(334p) Simulating Polymorphic Phase Behavior Using Reaction Ensemble Monte Carlo

We present an application of the reaction ensemble Monte Carlo (RxMC) method [J.K. Johnson, A.Z. Panagiotopoulos and K.E. Gubbins, Mol. Phys. 81, 717 (1994); W.R. Smith and B. Tøíska, J. Chem. Phys. 100, 3019 (1994)] for predicting solid-state structural transitions, namely conformational polymorphism. The RxMC technique provides a means of overcoming high-energy transition barriers which may be caused, for example, by sterically-hindered atoms or molecules. We demonstrate the method on nitromethane (NM), CH3NO2, whose behavior has been studied extensively. There are many morphologies of crystalline NM created by the rotation of the methyl group about the C-N bond. In applying the RxMC method to the phase transition behavior of crystalline NM, we treat the rotation of the methyl group as a conformational isomerization reaction.
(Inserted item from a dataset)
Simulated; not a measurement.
{"formula": "Ba2ZnO3", "space_group": "C2/c", "property": "self-trapping of a carrier as a small polaron", "of": {"carrier": "electron"}, "method": {"name": "r²SCAN supercell at one k-point, searched from several distortions in PBEsol, with the carrier's self-interaction avoided by taking its energy from an orbital of the distorted, neutral cell and its forces from a run with a twentieth of it, and corrected for the cell's size", "program": "VASP 6.6.1, with our DFT code for the permittivities, and pydefect 0.10.1 for the correction", "known_error": "In 34 cases in oxides and halides, of which only three were free holes, it agreed with measurement on whether a carrier traps itself."}, "notes": ["The supercell has 72 atoms, and its images lie 10.5 Å apart. In that cell, at one mean-value k-point, away from Γ, VASP relaxed four starting distortions with PBEsol, and then with r²SCAN the lowest that stayed localised. In r²SCAN, at that k-point, the undistorted cell's lowest empty orbital is 57% on Ba, 29% on O and 14% on Zn, counting only what lies within spheres about the atoms, which would miss much of it if it is s-like. The electron's level is the energy of the lowest empty orbital of the distorted, neutral cell.", "The remaining notes are on the crystal's structure and ground state.", "The gap in r²SCAN is typically 20 to 30% too narrow, by our tests."], "caution": "Some of these results are doubtful; see the notes after them.", "structure": {"cell": {"a": 5.849, "b": 11.374, "c": 12.585, "beta": 93.29}, "sites": [["Ba", "8f", 0.2336, 0.2051, 0.3474], ["Ba", "8f", 0.2409, 0.1037, 0.925], ["Zn", "8f", 0.2294, 0.4983, 0.8362], ["O", "4e", 0, 0.003, 0.25], ["O", "4e", 0, 0.4063, 0.25], ["O", "8f", 0.1818, 0.3297, 0.8669], ["O", "8f", 0.2271, 0.0985, 0.5352]], "relaxed_in": "r²SCAN", "starting_structure": "a measured one from the Crystallography Open Database"}, "values": {"trapping_energy_eV": null}, "ground_state": {"method": "r²SCAN", "program": "our DFT code", "energy_above_hull_meV_per_atom": 0, "magnetic_order": "none"}, "notes_on_the_results": {"notes": ["The numbers below aren't settled, and the electron may not be trapped at all, since it is spread over many atoms, and bound only by the correction for the cell's size.", "The electron may trap itself, but gains only 0.15 eV over a free one at the conduction-band bottom, which is within this method's error. Its level lies 1.72 eV below that edge, and the distortion costs 1.57 eV of that. But little of this electron lies on any one atom. Beside defects, such electrons came out up to 1 eV deeper than in HSE06, so it may really be free.", "19% of its orbital is on one O, with 30% in all on two Zn and 20% in all on two more O nearby. The first O's 2 bonds to Zn, of 2.00 Å, lengthen by between 0.11 and 0.15 Å, and its 4 bonds to Ba, of 2.74 to 2.90 Å, shorten by between 0.00 and 0.31 Å. The O moves 0.44 Å relative to those neighbours.", "These energies already include pydefect's correction for the cell's small size, mostly for the ions' polarisation beyond it. It lowers the electron's energy by 0.32 eV and deepens its level by 0.67 eV, but those parts depend on the supercell, and only the totals belong to the crystal. The correction uses a high-frequency permittivity of 3.9 to 4.1 by axis, and a static permittivity of 17 to 22 by axis.", "Starting from a distortion around Ba didn't leave the electron there in PBEsol.", "Hopping barrier: not settled, since the carrier's equivalent sites lie too far apart for this cell."]}, "run_times": {"this_property": ["Our DFT code, r²SCAN single point (24 atoms, 24 k-points): 13 s on 4 vCPUs (AMD EPYC).", "Our DFT code, r²SCAN DFPT Γ-point phonons, permittivity and Born charges with their ground state (24 atoms, 24 k-points, further k-points of its own for the field's response): 72 s on 16 vCPUs (AMD EPYC).", "pydefect, finite-size charge corrections, 4 runs: 3 to 6 s each on 4 vCPUs (AMD EPYC), summing to 17 s."]}}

We then predict the equilibrium concentrations of the rotamers as a function of pressure and temperature. We find that the simpler, less-computationally expensive rigid model of nitromethane used in the RxMC simulation can capture the same behavior as the fully-flexible model. Investigations of such systems using the RxMC method allow for the identification of the key components of the mechanisms through the decoupling of the molecular degrees of freedom. In the scope of other similar solid-state transitions, the RxMC method can be a powerful tool in the interpretation of experimental measurements as well as in the confirmation of experimental findings.